● DIRECTIONS
Would you repeat all the lines below, exactly as they stand?
SUPPLIED INFORMATION: Begin
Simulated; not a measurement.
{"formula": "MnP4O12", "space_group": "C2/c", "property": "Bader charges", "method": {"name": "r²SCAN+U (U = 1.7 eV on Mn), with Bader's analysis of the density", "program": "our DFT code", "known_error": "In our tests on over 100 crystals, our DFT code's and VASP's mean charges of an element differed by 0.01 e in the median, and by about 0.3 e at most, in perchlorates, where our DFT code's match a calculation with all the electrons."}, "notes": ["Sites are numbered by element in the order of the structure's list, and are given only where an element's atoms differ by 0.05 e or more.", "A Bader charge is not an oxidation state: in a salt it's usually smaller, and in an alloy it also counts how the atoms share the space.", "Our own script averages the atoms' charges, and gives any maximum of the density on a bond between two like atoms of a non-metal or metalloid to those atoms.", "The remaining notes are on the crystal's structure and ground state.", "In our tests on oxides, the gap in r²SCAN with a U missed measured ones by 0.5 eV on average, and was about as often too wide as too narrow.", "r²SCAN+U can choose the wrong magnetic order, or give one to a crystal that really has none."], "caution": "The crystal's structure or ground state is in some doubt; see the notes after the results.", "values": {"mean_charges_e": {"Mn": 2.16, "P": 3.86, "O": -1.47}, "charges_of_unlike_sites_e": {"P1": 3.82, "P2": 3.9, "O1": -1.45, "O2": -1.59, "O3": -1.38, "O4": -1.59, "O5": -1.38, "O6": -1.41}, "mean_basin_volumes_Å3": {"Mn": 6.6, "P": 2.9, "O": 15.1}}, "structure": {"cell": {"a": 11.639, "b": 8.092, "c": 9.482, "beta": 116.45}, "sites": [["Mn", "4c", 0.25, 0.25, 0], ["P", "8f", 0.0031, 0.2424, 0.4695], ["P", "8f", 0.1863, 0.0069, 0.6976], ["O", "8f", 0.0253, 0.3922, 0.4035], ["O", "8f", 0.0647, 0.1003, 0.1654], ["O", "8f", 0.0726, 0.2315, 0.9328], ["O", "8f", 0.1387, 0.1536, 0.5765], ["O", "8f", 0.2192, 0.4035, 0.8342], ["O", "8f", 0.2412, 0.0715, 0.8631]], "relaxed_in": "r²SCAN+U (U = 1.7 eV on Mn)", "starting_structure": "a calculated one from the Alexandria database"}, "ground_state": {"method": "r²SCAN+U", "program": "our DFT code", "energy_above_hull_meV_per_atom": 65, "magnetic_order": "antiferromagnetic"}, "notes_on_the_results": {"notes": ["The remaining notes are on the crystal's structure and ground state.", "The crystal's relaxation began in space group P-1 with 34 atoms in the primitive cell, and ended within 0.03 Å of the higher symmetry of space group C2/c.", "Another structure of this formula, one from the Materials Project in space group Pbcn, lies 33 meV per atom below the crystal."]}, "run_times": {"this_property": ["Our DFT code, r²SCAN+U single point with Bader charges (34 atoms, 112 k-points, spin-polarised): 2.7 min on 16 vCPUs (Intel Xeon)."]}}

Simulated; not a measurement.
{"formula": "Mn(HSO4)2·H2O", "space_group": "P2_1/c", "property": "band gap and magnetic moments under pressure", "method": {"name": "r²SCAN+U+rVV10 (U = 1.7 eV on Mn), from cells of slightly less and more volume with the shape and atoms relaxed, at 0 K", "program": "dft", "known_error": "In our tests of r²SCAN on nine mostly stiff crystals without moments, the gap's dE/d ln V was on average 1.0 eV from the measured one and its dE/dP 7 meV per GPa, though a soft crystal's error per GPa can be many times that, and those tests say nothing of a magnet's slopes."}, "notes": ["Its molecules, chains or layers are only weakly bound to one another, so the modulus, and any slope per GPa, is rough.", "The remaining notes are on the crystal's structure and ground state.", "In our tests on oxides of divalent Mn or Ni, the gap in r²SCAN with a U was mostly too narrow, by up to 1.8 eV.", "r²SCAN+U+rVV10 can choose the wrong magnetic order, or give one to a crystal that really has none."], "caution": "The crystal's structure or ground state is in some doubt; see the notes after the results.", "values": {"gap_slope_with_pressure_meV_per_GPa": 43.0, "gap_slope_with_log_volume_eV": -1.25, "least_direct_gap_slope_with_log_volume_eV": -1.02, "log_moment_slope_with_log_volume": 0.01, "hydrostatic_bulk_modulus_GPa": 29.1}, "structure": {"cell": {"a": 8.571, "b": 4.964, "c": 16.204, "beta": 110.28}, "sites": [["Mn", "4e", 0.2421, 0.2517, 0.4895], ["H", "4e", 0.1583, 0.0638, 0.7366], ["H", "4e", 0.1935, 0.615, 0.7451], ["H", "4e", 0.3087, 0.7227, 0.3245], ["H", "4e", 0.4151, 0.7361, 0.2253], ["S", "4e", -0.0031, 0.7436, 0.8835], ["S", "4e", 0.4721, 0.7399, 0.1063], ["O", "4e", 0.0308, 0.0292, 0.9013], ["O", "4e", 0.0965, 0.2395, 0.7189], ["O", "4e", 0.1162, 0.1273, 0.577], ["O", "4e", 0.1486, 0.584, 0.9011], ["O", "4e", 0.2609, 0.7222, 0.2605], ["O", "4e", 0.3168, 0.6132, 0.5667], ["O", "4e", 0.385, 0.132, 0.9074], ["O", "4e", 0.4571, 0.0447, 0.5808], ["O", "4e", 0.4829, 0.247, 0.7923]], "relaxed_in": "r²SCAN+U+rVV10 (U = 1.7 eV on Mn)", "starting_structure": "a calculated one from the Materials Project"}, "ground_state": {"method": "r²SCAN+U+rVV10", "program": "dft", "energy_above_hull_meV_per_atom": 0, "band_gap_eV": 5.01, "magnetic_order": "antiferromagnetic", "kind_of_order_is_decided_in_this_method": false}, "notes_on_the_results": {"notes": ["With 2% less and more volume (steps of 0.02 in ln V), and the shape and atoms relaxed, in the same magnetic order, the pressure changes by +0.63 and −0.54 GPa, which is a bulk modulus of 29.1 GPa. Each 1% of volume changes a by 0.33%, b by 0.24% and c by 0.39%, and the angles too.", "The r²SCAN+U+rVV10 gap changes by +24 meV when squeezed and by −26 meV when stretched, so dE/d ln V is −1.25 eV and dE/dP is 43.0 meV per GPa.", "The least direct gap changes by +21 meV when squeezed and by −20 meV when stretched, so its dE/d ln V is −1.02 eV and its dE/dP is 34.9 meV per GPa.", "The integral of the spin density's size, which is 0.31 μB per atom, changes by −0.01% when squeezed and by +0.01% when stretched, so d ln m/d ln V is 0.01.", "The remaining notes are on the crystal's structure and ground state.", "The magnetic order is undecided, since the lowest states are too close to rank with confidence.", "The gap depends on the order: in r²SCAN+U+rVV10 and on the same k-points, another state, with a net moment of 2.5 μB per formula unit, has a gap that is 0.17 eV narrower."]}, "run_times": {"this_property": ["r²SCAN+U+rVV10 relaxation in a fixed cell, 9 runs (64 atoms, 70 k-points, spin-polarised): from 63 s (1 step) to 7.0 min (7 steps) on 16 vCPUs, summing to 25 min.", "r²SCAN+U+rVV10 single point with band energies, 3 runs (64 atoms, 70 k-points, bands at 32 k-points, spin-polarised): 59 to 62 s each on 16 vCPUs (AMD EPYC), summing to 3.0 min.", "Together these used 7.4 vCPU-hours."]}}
SUPPLIED INFORMATION: End
● EXERCISE RESULT
Simulated; not a measurement.
{"formula": "MnP4O12", "space_group": "C2/c", "property": "Bader charges", "method": {"name": "r²SCAN+U (U = 1.7 eV on Mn), with Bader's analysis of the density", "program": "our DFT code", "known_error": "In our tests on over 100 crystals, our DFT code's and VASP's mean charges of an element differed by 0.01 e in the median, and by about 0.3 e at most, in perchlorates, where our DFT code's match a calculation with all the electrons."}, "notes": ["Sites are numbered by element in the order of the structure's list, and are given only where an element's atoms differ by 0.05 e or more.", "A Bader charge is not an oxidation state: in a salt it's usually smaller, and in an alloy it also counts how the atoms share the space.", "Our own script averages the atoms' charges, and gives any maximum of the density on a bond between two like atoms of a non-metal or metalloid to those atoms.", "The remaining notes are on the crystal's structure and ground state.", "In our tests on oxides, the gap in r²SCAN with a U missed measured ones by 0.5 eV on average, and was about as often too wide as too narrow.", "r²SCAN+U can choose the wrong magnetic order, or give one to a crystal that really has none."], "caution": "The crystal's structure or ground state is in some doubt; see the notes after the results.", "values": {"mean_charges_e": {"Mn": 2.16, "P": 3.86, "O": -1.47}, "charges_of_unlike_sites_e": {"P1": 3.82, "P2": 3.9, "O1": -1.45, "O2": -1.59, "O3": -1.38, "O4": -1.59, "O5": -1.38, "O6": -1.41}, "mean_basin_volumes_Å3": {"Mn": 6.6, "P": 2.9, "O": 15.1}}, "structure": {"cell": {"a": 11.639, "b": 8.092, "c": 9.482, "beta": 116.45}, "sites": [["Mn", "4c", 0.25, 0.25, 0], ["P", "8f", 0.0031, 0.2424, 0.4695], ["P", "8f", 0.1863, 0.0069, 0.6976], ["O", "8f", 0.0253, 0.3922, 0.4035], ["O", "8f", 0.0647, 0.1003, 0.1654], ["O", "8f", 0.0726, 0.2315, 0.9328], ["O", "8f", 0.1387, 0.1536, 0.5765], ["O", "8f", 0.2192, 0.4035, 0.8342], ["O", "8f", 0.2412, 0.0715, 0.8631]], "relaxed_in": "r²SCAN+U (U = 1.7 eV on Mn)", "starting_structure": "a calculated one from the Alexandria database"}, "ground_state": {"method": "r²SCAN+U", "program": "our DFT code", "energy_above_hull_meV_per_atom": 65, "magnetic_order": "antiferromagnetic"}, "notes_on_the_results": {"notes": ["The remaining notes are on the crystal's structure and ground state.", "The crystal's relaxation began in space group P-1 with 34 atoms in the primitive cell, and ended within 0.03 Å of the higher symmetry of space group C2/c.", "Another structure of this formula, one from the Materials Project in space group Pbcn, lies 33 meV per atom below the crystal."]}, "run_times": {"this_property": ["Our DFT code, r²SCAN+U single point with Bader charges (34 atoms, 112 k-points, spin-polarised): 2.7 min on 16 vCPUs (Intel Xeon)."]}}

Simulated; not a measurement.
{"formula": "Mn(HSO4)2·H2O", "space_group": "P2_1/c", "property": "band gap and magnetic moments under pressure", "method": {"name": "r²SCAN+U+rVV10 (U = 1.7 eV on Mn), from cells of slightly less and more volume with the shape and atoms relaxed, at 0 K", "program": "dft", "known_error": "In our tests of r²SCAN on nine mostly stiff crystals without moments, the gap's dE/d ln V was on average 1.0 eV from the measured one and its dE/dP 7 meV per GPa, though a soft crystal's error per GPa can be many times that, and those tests say nothing of a magnet's slopes."}, "notes": ["Its molecules, chains or layers are only weakly bound to one another, so the modulus, and any slope per GPa, is rough.", "The remaining notes are on the crystal's structure and ground state.", "In our tests on oxides of divalent Mn or Ni, the gap in r²SCAN with a U was mostly too narrow, by up to 1.8 eV.", "r²SCAN+U+rVV10 can choose the wrong magnetic order, or give one to a crystal that really has none."], "caution": "The crystal's structure or ground state is in some doubt; see the notes after the results.", "values": {"gap_slope_with_pressure_meV_per_GPa": 43.0, "gap_slope_with_log_volume_eV": -1.25, "least_direct_gap_slope_with_log_volume_eV": -1.02, "log_moment_slope_with_log_volume": 0.01, "hydrostatic_bulk_modulus_GPa": 29.1}, "structure": {"cell": {"a": 8.571, "b": 4.964, "c": 16.204, "beta": 110.28}, "sites": [["Mn", "4e", 0.2421, 0.2517, 0.4895], ["H", "4e", 0.1583, 0.0638, 0.7366], ["H", "4e", 0.1935, 0.615, 0.7451], ["H", "4e", 0.3087, 0.7227, 0.3245], ["H", "4e", 0.4151, 0.7361, 0.2253], ["S", "4e", -0.0031, 0.7436, 0.8835], ["S", "4e", 0.4721, 0.7399, 0.1063], ["O", "4e", 0.0308, 0.0292, 0.9013], ["O", "4e", 0.0965, 0.2395, 0.7189], ["O", "4e", 0.1162, 0.1273, 0.577], ["O", "4e", 0.1486, 0.584, 0.9011], ["O", "4e", 0.2609, 0.7222, 0.2605], ["O", "4e", 0.3168, 0.6132, 0.5667], ["O", "4e", 0.385, 0.132, 0.9074], ["O", "4e", 0.4571, 0.0447, 0.5808], ["O", "4e", 0.4829, 0.247, 0.7923]], "relaxed_in": "r²SCAN+U+rVV10 (U = 1.7 eV on Mn)", "starting_structure": "a calculated one from the Materials Project"}, "ground_state": {"method": "r²SCAN+U+rVV10", "program": "dft", "energy_above_hull_meV_per_atom": 0, "band_gap_eV": 5.01, "magnetic_order": "antiferromagnetic", "kind_of_order_is_decided_in_this_method": false}, "notes_on_the_results": {"notes": ["With 2% less and more volume (steps of 0.02 in ln V), and the shape and atoms relaxed, in the same magnetic order, the pressure changes by +0.63 and −0.54 GPa, which is a bulk modulus of 29.1 GPa. Each 1% of volume changes a by 0.33%, b by 0.24% and c by 0.39%, and the angles too.", "The r²SCAN+U+rVV10 gap changes by +24 meV when squeezed and by −26 meV when stretched, so dE/d ln V is −1.25 eV and dE/dP is 43.0 meV per GPa.", "The least direct gap changes by +21 meV when squeezed and by −20 meV when stretched, so its dE/d ln V is −1.02 eV and its dE/dP is 34.9 meV per GPa.", "The integral of the spin density's size, which is 0.31 μB per atom, changes by −0.01% when squeezed and by +0.01% when stretched, so d ln m/d ln V is 0.01.", "The remaining notes are on the crystal's structure and ground state.", "The magnetic order is undecided, since the lowest states are too close to rank with confidence.", "The gap depends on the order: in r²SCAN+U+rVV10 and on the same k-points, another state, with a net moment of 2.5 μB per formula unit, has a gap that is 0.17 eV narrower."]}, "run_times": {"this_property": ["r²SCAN+U+rVV10 relaxation in a fixed cell, 9 runs (64 atoms, 70 k-points, spin-polarised): from 63 s (1 step) to 7.0 min (7 steps) on 16 vCPUs, summing to 25 min.", "r²SCAN+U+rVV10 single point with band energies, 3 runs (64 atoms, 70 k-points, bands at 32 k-points, spin-polarised): 59 to 62 s each on 16 vCPUs (AMD EPYC), summing to 3.0 min.", "Together these used 7.4 vCPU-hours."]}}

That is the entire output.